The OA from the first beta test site, Aberdeen Proving Ground, indicated that the system's performance had improved in many areas. However, the system still fell short of being declared operationally effective and suitable in the following areas:
- Mission Performance: many untrained workarounds, slow transaction processing, invalidated error resolution, and multi-tasking and multi-user limitations.
- Interoperability: processing excessively burdensome with two interfaces.
- Data Conversion: inadequate plan for implementation.
- RAM: inadequate maintenance and logistics support concepts.
The OA at Ft. Jackson, which was conducted in July/August 1997, indicated severe problems with data base synchronization. This problem precluded the assessment of the other operational issues outstanding after the first OA. It is difficult to determine whether the data base synchronization difficulties are extrinsic or intrinsic to the system.
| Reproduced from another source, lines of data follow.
Machine-learning estimates, not calculations

Calculations on Ta2C(10-10) grown on 4H SiC(10-10) with surrogate r²SCAN+rVV10 (remark: this method failed a lab check: work of separation) yield a W_sep of 5.12 J m⁻².
Calculations on the tetragonal zirconia-structured ZrO2(101)–La(001) interface with surrogate r²SCAN+rVV10 (remark: this method failed a lab check: a work of adhesion's change between two substrates) yield a W_sep of 1.42 J m⁻².
With surrogate r²SCAN+rVV10, we obtain for P4/mmm NbIr(101) on I4/mcm Ta2Ni(110) a W_sep of 5.24 J m⁻².
With surrogate r²SCAN+rVV10, we obtain for the NiSi(111)–Sr(111) interface (remark: this method has passed no lab check, and failed one on pairs that react) a W_sep of 2 J m⁻².
Calculations on SrMoO4(001) grown on Cs2S3(010) with surrogate r²SCAN+rVV10 yield a W_sep of 0.29 J m⁻².
With surrogate r²SCAN+rVV10, we obtain for R-3m Bi(0001) on Fm-3m Tl2PtCl6(111) (remark: this method failed a lab check: work of separation) a W_sep of 0.39 J m⁻².
Calculations on Fe(110) on Ti-ended Ti3SiC2(0001) (312 MAX structure) with surrogate r²SCAN+rVV10 (remark: this method has passed no lab check, and failed one on pairs that react) yield a W_sep of 4.69 J m⁻².
With surrogate r²SCAN+rVV10, we obtain for Pna21 ZnCl2(010) on Fm-3m PbSe(100) a W_sep of 0.63 J m⁻².
Calculations on MoSi2(110) grown on ThIr5(0001) with surrogate r²SCAN+rVV10 yield a W_sep of 5.3 J m⁻².
With surrogate r²SCAN+rVV10, we obtain for Sb2TeSe2(0001) grown on MgF2(101) a W_sep of 0.24 J m⁻².
Calculations on Pb(100) grown on Ta2Ni(110) with surrogate r²SCAN+rVV10 yield a W_sep of 2.63 J m⁻².
With surrogate r²SCAN+rVV10, we obtain for Rb2PtS2(011) grown on cubic GeTe(110) a W_sep of 0.37 J m⁻².
Calculations on the TaN-ended Ta2N(10−11)–Zr(0001) interface with surrogate r²SCAN+rVV10 (remark: this method has passed no lab check, and failed one on pairs that react) yield a W_sep of 3.79 J m⁻².
Calculations on I4/mmm ZrH2(101) on Cmc21 Si2N2O(010) with surrogate r²SCAN+rVV10 (remark: this method failed a lab check: work of separation) yield a W_sep of 1.94 J m⁻².
Calculations on P6/mmm ScB2(10-11) on Fm-3m CaSe(100) with surrogate r²SCAN+rVV10 (remark: this method failed a lab check: work of separation) yield a W_sep of 0.82 J m⁻².
Calculations on SrHg(100) grown on WO3(001) with surrogate r²SCAN+rVV10 (remark: this method failed a lab check: work of separation) yield a W_sep of 2.72 J m⁻².
Calculations on Al2TiO5(010) grown on GaF3(10-14) with surrogate r²SCAN+rVV10 yield a W_sep of 1.78 J m⁻².
With surrogate r²SCAN+rVV10, we obtain for C-type Pr2O3(100) grown on GaAs(100) a W_sep of 1.4 J m⁻².
With surrogate r²SCAN+rVV10, we obtain for Im-3m Cs(110) on Pm-3m ZrRu(110) a W_sep of 0.85 J m⁻².
With surrogate r²SCAN+rVV10, we obtain for the Mo2B(101)–Cr(110) interface (remark: this method has passed no lab check, and failed one on pairs that react) a W_sep of 4.3 J m⁻².
Calculations on CuAl(11-2) grown on TaMoN(001) with surrogate r²SCAN+rVV10 yield a W_sep of 1.49 J m⁻².
Calculations on the CaMoO4(001)–Ca(001) interface with surrogate r²SCAN+rVV10 (remark: this method failed a lab check: a work of adhesion's change between two substrates) yield a W_sep of 1.39 J m⁻².
With surrogate r²SCAN+rVV10, we obtain for Ru(10-11) grown on RbHoSe2(10-11) (remark: this method failed a lab check: work of separation) a W_sep of 1.51 J m⁻².
Calculations on Tc(10-11) grown on ZnSiO3(100) with surrogate r²SCAN+rVV10 (remark: this method failed a lab check: work of separation) yield a W_sep of 1.89 J m⁻².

In essence, it is yet to be determined whether the problem lies in the training and motivation of the soldiers, the implementation of revised personnel business practices, or the data base architecture.
SIDPERS-3 was tested in the field during September 1997 at Ft. Drum. The results indicated that the system's hardware was robust enough to withstand the field environment. However, due to the poor performance of the communications systems and the pressing nature of other field activities that limited the amount of time that soldiers' spent with personnel activities, it was unclear whether SIDPERS-3 could be employed effectively in the field.
TEST & EVALUATION ACTIVITY
During 1998, additional operational tests and evaluation were conducted at Aberdeen Proving Ground, MD; Ft. Jackson, SC; and Ft. Drum, NY, in compliance with the TEMP approved by DOT&E on July 25, 1997. Additional operational test data were also collected at Ft. Benning, GA, Ft. Bragg, NC, and Ft. Campbell, KY, to further assess the data base synchronization and MANPRINT/training concerns.
TEST & EVALUATION ASSESSMENT
Test results indicate that the data base synchronization rate has improved, but the manual workload imposed on the users, work center supervisors, and system administrators is very high. It is not clear whether this heavy manual workload can be sustained indefinitely, especially in a field/wartime high tempo operational environment. Users expressed their preference for SIDPERS-3 (in comparison with the legacy personnel systems), as long as the data in the system was accurate. On encountering inaccurate data, the users are employing other methods to accomplish their personnel tasks.
Operational test results indicate that SIDPERS-3 implemented a data base architecture that may not be suitable to support the current Army personnel practices. The program office should reconsider the data base architecture design in order to correct the synchronization problems once and for all. One probable design is to centralize all personnel records at a single location, such as a division. The users from the battalions, the brigades, and the division would share the same data base. This design would eliminate the need for data base synchronization and improve system operations significantly.